The last month has been a whirlwind of my favorite thing: change. (Insert sarcastic emoji here.)
Between parting ways with my former job of nearly four years, taking a spur of the moment road trip to Colorado, and beginning a new career, it's safe to say that the change has been a little overwhelming.
I have lately found myself realizing how much of an extremist I truly am. I like being in control, but change doesn't really allow it. And when change won't allow it, I discover how much of an "all or nothing, black or white" person I am. I'm finding, through all of the changes occurring in my life, that I simply do not know how to be in the middle.
In Colorado, my boyfriend and I learned of this trail called the Manitou Incline.

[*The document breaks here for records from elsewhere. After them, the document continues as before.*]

When an O atom (bonded to 4 In at 2.11 to 2.32 Å) in a-InGaO (In:Ga = 3:1) (quenched sample no. 4, free of defects) is calculated with LAK on r2SCAN geometries (remark: such values missed their lab check; a learned potential made the glass), the C_Q (e²qQ/h) of ¹⁷O is -1.49 MHz.
When an O atom (bonded to 1 In and 2 Ga; 2.70 Å from the defect) at interstitial H (charge -1; as a hydroxyl; nearest metals Ga at 2.5 Å, Ga at 2.5 Å, Ga at 2.8 Å, Ga at 2.9 Å and In at 3.0 Å) in a-InGaZnO<sub>4</sub> is calculated with LAK on r2SCAN geometries (remark: such values missed their lab check; a learned potential made the glass; metals trap two of the electrons, and in HSE06 such forms are almost never as stable as charge +1; includes a lasting rearrangement of the glass), the C_Q (e²qQ/h) of ¹⁷O is 3.21 MHz.
When an O atom (bonded to 3 In and 1 Zn; 3.69 Å from the defect) at interstitial H (charge +1; as a hydroxyl; nearest metals Ga at 2.4 Å, Ga at 2.7 Å, In at 2.7 Å, Zn at 2.8 Å and Ga at 2.9 Å) in amorphous oxide with a metal composition of In:Ga:Zn = 2:3:1 is calculated with LAK on r2SCAN geometries (remark: such values missed their lab check; a learned potential made the glass), the C_Q (e²qQ/h) of ¹⁷O is 1.43 MHz.
We ran r2SCAN meta-GGA on an O atom (bonded to 3 Zn at 1.86 to 1.96 Å) in a-InZnO (In:Zn = 1:3) (quenched sample no. 4, free of defects) (remark: such values missed their lab check; a learned potential made the glass) and found that its C_Q (e²qQ/h) of ¹⁷O is 4.56 MHz and its electric field gradient asymmetry parameter is 0.46.
When an O atom (bonded to 3 In and 1 Ga; 3.16 Å from the defect) at an O vacancy holding one H (charge +1; as H on metal; the missing O was bonded to 1 In and 3 Ga; nearest metals Ga at 1.8 Å, In at 2.0 Å, Ga at 2.5 Å, Ga at 2.7 Å and Ga at 3.0 Å) in a-InGaO (In:Ga = 1:1) is calculated with r2SCAN meta-GGA (remark: such values missed their lab check; a learned potential made the glass), the C_Q (e²qQ/h) of ¹⁷O is 3.70 MHz and the electric field gradient asymmetry parameter is 0.76.
We ran LAK on r2SCAN geometries on an O atom (bonded to 1 In, 1 Ga and 2 Zn; 2.65 Å from the defect) at an O vacancy (charge 0; the missing O was bonded to 1 In, 1 Ga and 1 Zn; nearest metals Ga at 1.4 Å, In at 1.8 Å, Zn at 2.4 Å, Zn at 3.2 Å and Zn at 3.3 Å) in amorphous oxide with a metal composition of In:Ga:Zn = 1:1:2 (remark: such values missed their lab check; a learned potential made the glass) and found that its C_Q (e²qQ/h) of ¹⁷O is -3.17 MHz.
We ran LAK on r2SCAN geometries on an O atom (bonded to 2 In and 1 Ga; 1.58 Å from the defect) at interstitial H (charge -1; as a hydroxyl; nearest metals Ga at 2.4 Å, Zn at 2.6 Å, In at 2.8 Å, In at 2.9 Å and Ga at 3.2 Å) in amorphous oxide with a metal composition of In:Ga:Zn = 1:4:1 (remark: such values missed their lab check; a learned potential made the glass; metals trap two of the electrons, and in HSE06 such forms are almost never as stable as charge +1) and found that its C_Q (e²qQ/h) of ¹⁷O is 2.27 MHz.
We ran r2SCAN meta-GGA on an O atom (bonded to 1 In, 2 Ga and 1 Zn at 1.87 to 2.31 Å) in amorphous oxide with a metal composition of In:Ga:Zn = 2:1:1 (quenched sample no. 3, free of defects) (remark: such values missed their lab check; a learned potential made the glass; the sign means little, as η is near 1) and found that its C_Q (e²qQ/h) of ¹⁷O is 3.43 MHz and its electric field gradient asymmetry parameter is 0.97.
When an O atom (bonded to 2 In, 1 Ga and 1 Zn; 3.51 Å from the defect) at an O vacancy (charge +2; the missing O was bonded to 1 Ga and 3 Zn; nearest metals Zn at 2.1 Å, Zn at 2.4 Å, Ga at 2.5 Å, Ga at 2.9 Å and Zn at 3.2 Å) in amorphous In-Ga-Zn oxide (In:Ga:Zn = 1:3:6) is calculated with HSE06 on r2SCAN geometries (remark: such values missed their lab check; a learned potential made the glass; the structure isn't a minimum in HSE06; includes a lasting rearrangement of the glass), the C_Q (e²qQ/h) of ¹⁷O is -2.23 MHz.
We ran HSE06 on r2SCAN geometries on an O atom (bonded to 2 Ga and 1 Zn; 3.48 Å from the defect) at an O vacancy holding one H (charge +1; as H on metal; the missing O was bonded to 2 In and 2 Zn; nearest metals Zn at 1.8 Å, In at 2.2 Å, Zn at 2.6 Å, In at 3.1 Å and Ga at 3.1 Å) in amorphous oxide with a metal composition of In:Ga:Zn = 3:1:1 (remark: such values missed their lab check; a learned potential made the glass) and found that its C_Q (e²qQ/h) of ¹⁷O is 5.17 MHz.
We ran r2SCAN with semicore states on an O atom (bonded to 1 In and 2 Ga at 1.84 to 2.18 Å) in amorphous In-Ga-Zn oxide (In:Ga:Zn = 1:2:1) (defect-free, quenched sample 2) (remark: such values missed their lab check; a learned potential made the glass) and found that its C_Q (e²qQ/h) of ¹⁷O is 4.93 MHz.
We ran r2SCAN meta-GGA on an O atom (of a hydroxyl; neighbours In at 2.17 Å (which has 6 O), In at 2.24 Å (6 O), In at 2.28 Å (6 O); H at 0.988 Å; 0.99 Å from the defect) at interstitial H (charge +1; as a hydroxyl; nearest metals In at 2.3 Å, Ga at 2.6 Å, In at 2.6 Å, In at 2.7 Å and Ga at 2.9 Å) in amorphous oxide with a metal composition of In:Ga:Zn = 2:2:1 (remark: such values missed their lab check; a learned potential made the glass) and found that its C_Q (e²qQ/h) of ¹⁷O is -4.36 MHz and its electric field gradient asymmetry parameter is 0.66.
When an O atom (bonded to 1 In, 1 Ga and 2 Zn at 1.97 to 2.19 Å) in amorphous oxide with a metal composition of In:Ga:Zn = 2:1:2 (quenched sample no. 3, free of defects) is calculated with HSE06 on r2SCAN geometries (remark: such values missed their lab check; a learned potential made the glass), the C_Q (e²qQ/h) of ¹⁷O is 3.71 MHz.
When an O atom (bonded to 1 In and 3 Zn; 3.55 Å from the defect) at interstitial H (charge -1; as a hydroxyl; nearest metals Zn at 2.4 Å, Zn at 2.4 Å, Zn at 2.5 Å, In at 2.7 Å and In at 3.0 Å) in a-InZnO (In:Zn = 1:1) is calculated with r2SCAN meta-GGA (remark: such values missed their lab check; a learned potential made the glass; it may ionize in a larger cell; metals trap two of the electrons, and in HSE06 such forms are almost never as stable as charge +1), the C_Q (e²qQ/h) of ¹⁷O is -1.70 MHz and the electric field gradient asymmetry parameter is 0.89.
When an O atom (bonded to 2 In and 1 Ga; 3.40 Å from the defect) at an O vacancy holding two H (charge +2; as one H on metal and a hydroxyl; the missing O was bonded to 3 In and 1 Ga; nearest metals In at 2.1 Å, Ga at 2.1 Å, In at 2.4 Å, In at 2.6 Å and In at 3.3 Å) in a-InGaO (In:Ga = 2:1) is calculated with r2SCAN meta-GGA (remark: such values missed their lab check; a learned potential made the glass), the C_Q (e²qQ/h) of ¹⁷O is 4.16 MHz and the electric field gradient asymmetry parameter is 0.35.
When an O atom (bonded to 2 In and 1 Ga; 3.53 Å from the defect) at an O vacancy holding one H (charge +1; as H on metal; the missing O was bonded to 1 In and 2 Ga; nearest metals Ga at 1.8 Å, In at 2.3 Å, Ga at 2.7 Å, In at 3.6 Å and In at 3.6 Å) in amorphous oxide with a metal composition of In:Ga:Zn = 4:1:1 is calculated with r2SCAN meta-GGA (remark: such values missed their lab check; a learned potential made the glass), the C_Q (e²qQ/h) of ¹⁷O is 4.63 MHz and the electric field gradient asymmetry parameter is 0.85.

I kept seeing on t-shirts "I Survived The Incline!", and it was safe to say that I was intrigued. It is near Colorado Springs, begins at around 6,500 feet altitude, and it has a gain of just over 2,000 feet in a little more than a mile. It used to be a railway system, but now all that remains are the wooden tracks that serve as stepping stones on the hike. Upon researching this trail, I knew I had to complete it. Not just to say I did it, not for the incredible views, and not just for the intensive work out I'd get from it. I wanted the damn t-shirt.
We set out early that morning, found parking after about 20 minutes of searching, and we were on our way. Standing at the bottom of the trail, I was ready. I was nervous, but I was ready. I couldn't wait to get to that summit and breathe in the spectacular world around me.

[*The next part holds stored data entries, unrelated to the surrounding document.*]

Simulation summary

PBEsol on HSE06 geometries gives a N-on-O antisite (N_O) in Si2N2O (space group Cmc21, orthorhombic) (charge 0, spin 1/2, about Cs symmetry) a total net spin on nitrogen atoms of 0.96 electrons, a total net spin on oxygen atoms of 0.02 electrons and a total net spin on silicon atoms of 0.02 electrons.
r²SCAN predicts that a substitutional Ru impurity at the Ni site (Ru_Ni) in Ni2Al3 (space group P-3m1, trigonal) (remark: not checked against measurements) has a ΔEf relative to the most stable Ru site (Ni-rich limit set by E_f = 0 for a native defect) of 0.87 eV, a ΔEf relative to the most stable Ru site (Al-rich limit set by E_f = 0 for a native defect) of 0.00 eV and a defect formation energy relative to the lowest-energy Ru site, with chemical potentials halfway between their extremes of 0.37 eV.
ωB97X-D3(BJ) predicts that gaseous Si(NMe2)4 (name: tetrakis(dimethylamino)silane) has a zero-point energy EZP of 9.106 eV.
ωB97M-V/SMD//B3LYP-D4 with 12 explicit outer waters and a learned potential's vibrations gives the aqueous conversion of [La(OH)2(H2O)6]⁺ (square antiprismatic, singlet) to [La(OH)2(H2O)4]⁺ (octahedral, singlet) (balanced by liquid water) (remark: not checked against measurements; unsure by about 10 kJ/mol) a standard Gibbs free energy change at 25 °C of 27.0 kJ mol⁻¹.
CCSD(T)//ωB97X-D3(BJ) predicts that the gas-phase ion-pair formation e⁻ + AlMe2(CF3) → AlMe(CF3)⁺ (rearranged) + CH3⁻ + e⁻ (remark: not checked against measurements) has a 0 K thermochemical limit for the reaction of 9.28 eV.
ωB97M-V/SMD//B3LYP-D4 predicts that the fourth transition state in the aqueous cleavage of the Si-O bond of SiF3-OSi(OSiH3)3 (a cluster model of SiO2) by water (3 further explicit waters, in pure water, associative path; at this point: Si-O breaks) has a Si-O Wiberg bond order (bond to the leaving group) of 0.24, an IAO charge on the central Si atom of 2.05 e and an IAO charge on the leaving O of -0.87 e.
r2SCAN+rVV10 predicts that a C atom (in C3H9Si; bonded to 3 H and Si; one of 3 alike) of the adsorbed product of the step SiMe3(NMe2) → SiMe3* + NMe2* on clean Pd(111) (coverage 0.95 per nm²) (remark: the product may have lower forms) has a shortest C–H bond of 1.09 Å, a longest C–H bond length of 1.10 Å, a C-Si bond distance of 1.88 Å and a Δz above the uppermost heavy atom of the adsorbate-free surface of 3.1 Å.
DD-r2SCAN predicts that a Be substitutional (Be_C) in cubic diamond (C) (net spin 2 μB at charge 0 and 1 μB at charge -1) (remark: the spin is unsure; such values missed their lab check) has an Eem^vert (e⁻ capture, initial q = 0) of 4.16 eV, a vertical optical ionization energy, electron to the conduction band, initial charge state -1 of 4.69 eV, a vertical optical emission energy, defect to valence band, charge -1 before capture of 0.90 eV and a vertical optical ionization energy, hole to the valence band, initial charge state 0 of 1.43 eV.
GGA-PBEsol predicts that the vacancy–Cr complex (V_Ru–Cr_Ru) in Ru (in the lowest form on its migration path) has an on-site magnetic moment of the solute of 0.0 μB and a change in total magnetic moment due to the defect of 0.0 μB.
r2SCAN+rVV10 gives w-Al0.75Sc0.25N:La with La at 8.33% of cation sites ((0001) film at 0% biaxial strain, one quasi-random Al32Sc12La4N48 cell) a mean basal-plane Born effective charge of Al (⊥ c) of 2.64 e, a mean transverse (Born) effective charge Z*T of Al for displacement and polarization along c of 2.75 e, a mean basal-plane Born effective charge of La (⊥ c) of 3.81 e, a mean transverse (Born) effective charge Z*T of La for displacement and polarization along c of 3.82 e, a mean basal-plane Born effective charge of Sc (⊥ c) of 3.07 e and a mean transverse (Born) effective charge Z*T of Sc for displacement and polarization along c of 3.33 e.
r2SCAN ΔSCF predicts that a Ga atom (with a share of the trapped electrons; neighbours O at 1.98, 1.99 and 2.20 Å; nearest metal Ga at 2.96 Å; 1.98 Å from the defect) at interstitial H (charge -1; as a hydroxyl; nearest metals Ga at 2.0 Å, Ga at 2.5 Å, Ga at 2.5 Å, Ga at 3.1 Å and Ga at 3.7 Å) in amorphous Ga2O3 (remark: not checked against measurements; a learned potential made the glass; metals trap two of the electrons, and in HSE06 such forms are almost never as stable as charge +1; without the cell's charged background, about 0.2 eV higher per unit of positive charge) has a ΔEB(Ga 2p) with respect to the pristine-film Ga average of -1.20 eV.
LAK on r2SCAN geometries predicts that an In atom (bonded to 6 O at 2.12 to 2.43 Å) in a-In–Ga–Zn–O with cation ratio In:Ga:Zn = 4:2:3 (defect-free, quenched sample 6) (remark: such values missed their lab check, which had only other elements; a learned potential made the glass; the sign means little, as η is near 1) has a ¹¹⁵In nuclear quadrupole coupling constant (C_Q) of -155 MHz.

It only took me a few minutes to realize how non-acclimated to the altitude I was. I was winded, sweaty, and not sure how far I'd truly be able to go. I took small breaks every couple of minutes, but I didn't feel too bad because everyone around me was doing the same.
When I thought that I was halfway up, the summit was in clear sight. It looked like the trail was about to get pretty dicey and steep, but seeing that summit was reward in itself. I kept going as the August sun beat down on my black hat, ensuring that I was well-hydrated and resting when I needed to rest.

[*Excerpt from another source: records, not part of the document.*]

{"formula": "Hf2TlC", "sg": "P63/mmc", "case": "+3% uniaxial strain along [0001], other dimensions held", "xc": "DFT-LDA", "electronic density of states near the Fermi level (within about 0.2 eV) [states/eV per atom]": 0.248}
{"formula": "GeBi6Te10", "sg": "R-3m", "case": "-3.6% biaxial strain in the (0001) plane", "xc": "PET-MAD-S 1.6+D3(BJ) (machine-learned potential)", "cell volume per atom [Å^3/atom]": 32.7}
{"formula": "lead disulfide", "sg": "#62", "xc": "MACE-MPA-0 (machine-learned potential)", "remark": "doubtful: it relaxed to a cell whose proportions differ from the given one's by over 8%", "formation energy [eV/atom]": -0.27}
{"formula": "C₁₀H₈I₂N₂Ni", "sg": "#15", "xc": "HISS+SOC", "calculated Eg^dir [eV]": 2.497, "hole effective mass (harmonic mean over directions) [m0]": 2.241}
{"formula": "CaLaPS", "sg": "#166", "xc": "B3PW91", "calculated electronic band gap [eV]": 2.95}
{"formula": "SnPbTe₂", "sg": "#2", "xc": "DFT-LDA", "remark": "doubtful: the gap is so narrow that the bands may be inverted", "hole effective mass (harmonic mean over directions) [m0]": 0.118, "experiment": "Pb0.50Sn0.50Te (alloy, NaCl type, Fm-3m): hole mass 0.385 m_e (4.5e+20 carriers per cm³, 77 K, susceptibility mass, p-type, Drude fit, infrared reflectivity)"}
{"formula": "CdTeMoO₆", "sg": "#18", "xc": "r²SCAN+rVV10", "cell volume per atom [Å^3/atom]": 13.8, "experiment": "CdTeMoO6 (P-421m): volume 14.05 Å³/atom (diffraction)"}
{"formula": "GaMnNi₂", "sg": "#139", "xc": "N12", "orbital moment m_orb of the most strongly magnetic element [μB]": 0.029}
{"formula": "BeMg3S2Se2", "sg": "R3m", "xc": "PET-OMAD-S (machine-learned potential)", "cell volume per atom [Å^3/atom]": 22.0}
{"formula": "NiZr₂Si₃", "sg": "#194", "xc": "HSE", "B0 [GPa]": 171}
{"formula": "ZnCd₃Se₄", "sg": "#215", "xc": "DFT-LDA", "hole effective mass (harmonic mean over directions) [m0]": 0.122}
{"formula": "Ni₃Pt₂Co₃Fe₈", "sg": "#38", "case": "(100) plane strained biaxially by -1.6%", "xc": "GGA-PBEsol", "cell volume per atom [Å^3/atom]": 11.3}
{"formula": "Li8Pb", "sg": "I4/mmm", "xc": "GGA-PBEsol", "cell volume per atom [Å^3/atom]": 19.5}
{"formula": "CH₄N₂O", "sg": "#18", "xc": "rVV10", "calculated electronic band gap [eV]": 4.91}
{"formula": "monoclinic ferrocene (C₁₀H₁₀Fe)", "case": "under 3 GPa", "xc": "HSE06+D3", "lattice parameter a [Å]": 5.392, "lattice parameter b [Å]": 7.743, "cell length c [Å]": 9.380, "calculated density [g/cm^3]": 1.895, "mean distance to the closest neighbouring atom [Å]": 1.121, "d_min(Fe–first shell) [Å]": 2.029}
{"formula": "magnesium metaphosphate", "sg": "#162", "case": "using the MgAs₂O₆ cell parameters", "xc": "PBEsol+D3(BJ)", "calculated electronic band gap [eV]": 3.93}
{"formula": "CdGaInO₄", "sg": "#160", "xc": "DFT-LDA", "calculated Eg^dir [eV]": 0.593}
{"formula": "kyanite (Al₂SiO₅)", "case": "-2.4% axial strain along [100] at fixed cross-section", "xc": "r²SCAN", "calculated Eg^dir [eV]": 7.000, "experiment": "unstrained Al2SiO5 (kyanite, P-1): band gap 9.4 eV (300 K, normal-incidence specular reflectance)"}
{"formula": "HfGa₂MgO₆", "sg": "#146", "xc": "HSE06+BSE", "reflectance R at λ = 589 nm [%]": 11.77, "n at 589 nm": 2.044}
{"formula": "ZrNbLa₄O₁₀", "sg": "#38", "xc": "r²SCAN", "reflectance R at λ = 589 nm [%]": 9.630, "n at 589 nm": 1.879, "optical extinction coefficient at a wavelength of 589 nm": 0.167, "n at 193 nm": 2.357, "optical extinction coefficient at a wavelength of 193 nm": 1.035}
{"formula": "In₂CuCoNi₂", "sg": "#156", "xc": "r²SCAN", "electronic density of states near the Fermi level (within about 0.2 eV) [states/eV per atom]": 0.440, "spin polarisation in the vicinity of the Fermi level [%]": -9.26, "maximum atom-resolved spin moment [μB]": 1.535}
{"formula": "Pd₃Co₅", "sg": "#160", "case": "FM spin arrangement", "xc": "optPBE-vdW", "magnetization M [μB per atom]": 1.21}
{"formula": "Sn₄Ga₃AlTe₄", "sg": "#6", "xc": "HSE", "remark": "doubtful: it includes the strain energy of another functional's geometry", "formation energy [eV/atom]": -0.25}
{"formula": "Mn₂₃C₆", "sg": "#225", "case": "under 1.5 GPa", "xc": "r²SCAN", "remark": "doubtful", "cell volume per atom [Å^3/atom]": 9.9, "experiment": "Mn23C6 (Fm-3m) at ambient pressure: volume 10.25 Å³/atom (298 K, diffraction)"}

At one point a littler higher up the trail, I could literally feel and hear my heart in my throat. It was beating with everything it had, my legs were starting to jello, and I was tired. So, so very tired.
In that moment, I took a break and I sat on one of the wooden steps. I realized just how "in the middle" I was. It would be pointless to turn around and head back down now, but the top just seemed so far away. In fact, I couldn't even see the top anymore. Where had it gone? That was the only thing that was helping me keep going. (Besides the shirt, of course.)
I knew that I had to keep hiking. I'd come so far, yet I still had so far to go. All I could do, I concluded, was encourage myself the rest of the way, keep my head in the moment, and enjoy my present journey during the middle of the incline.
Making it to the summit was one of the most rewarding experiences of my life. It took way longer than I thought it would, but I did it. I accomplished something I never thought I'd do, I pushed myself and my boundaries, and I experienced the entire journey of the incline from the very bottom, all the way to the very top.
You see, as an extremist, I know how to "start the hike" at point A, and I know to reach the summit at point Z, but what I learned through the incline, and what I'm learning through my recent changes, is that the middle is sometimes where the greatest of the journey happens. Instead of focusing on point A or point Z, maybe I need to start spending a little more time on points B-Y. It's not to say that point A and point Z aren't filled with many wonderful opportunities, or that "black or white" aren't really good colors, but if I spend all my efforts focusing on them, I miss the beauty that is the middle, the grey, the incline. And although I don't know how to exactly be okay with the middle at all times, I'm learning so much taking in the view.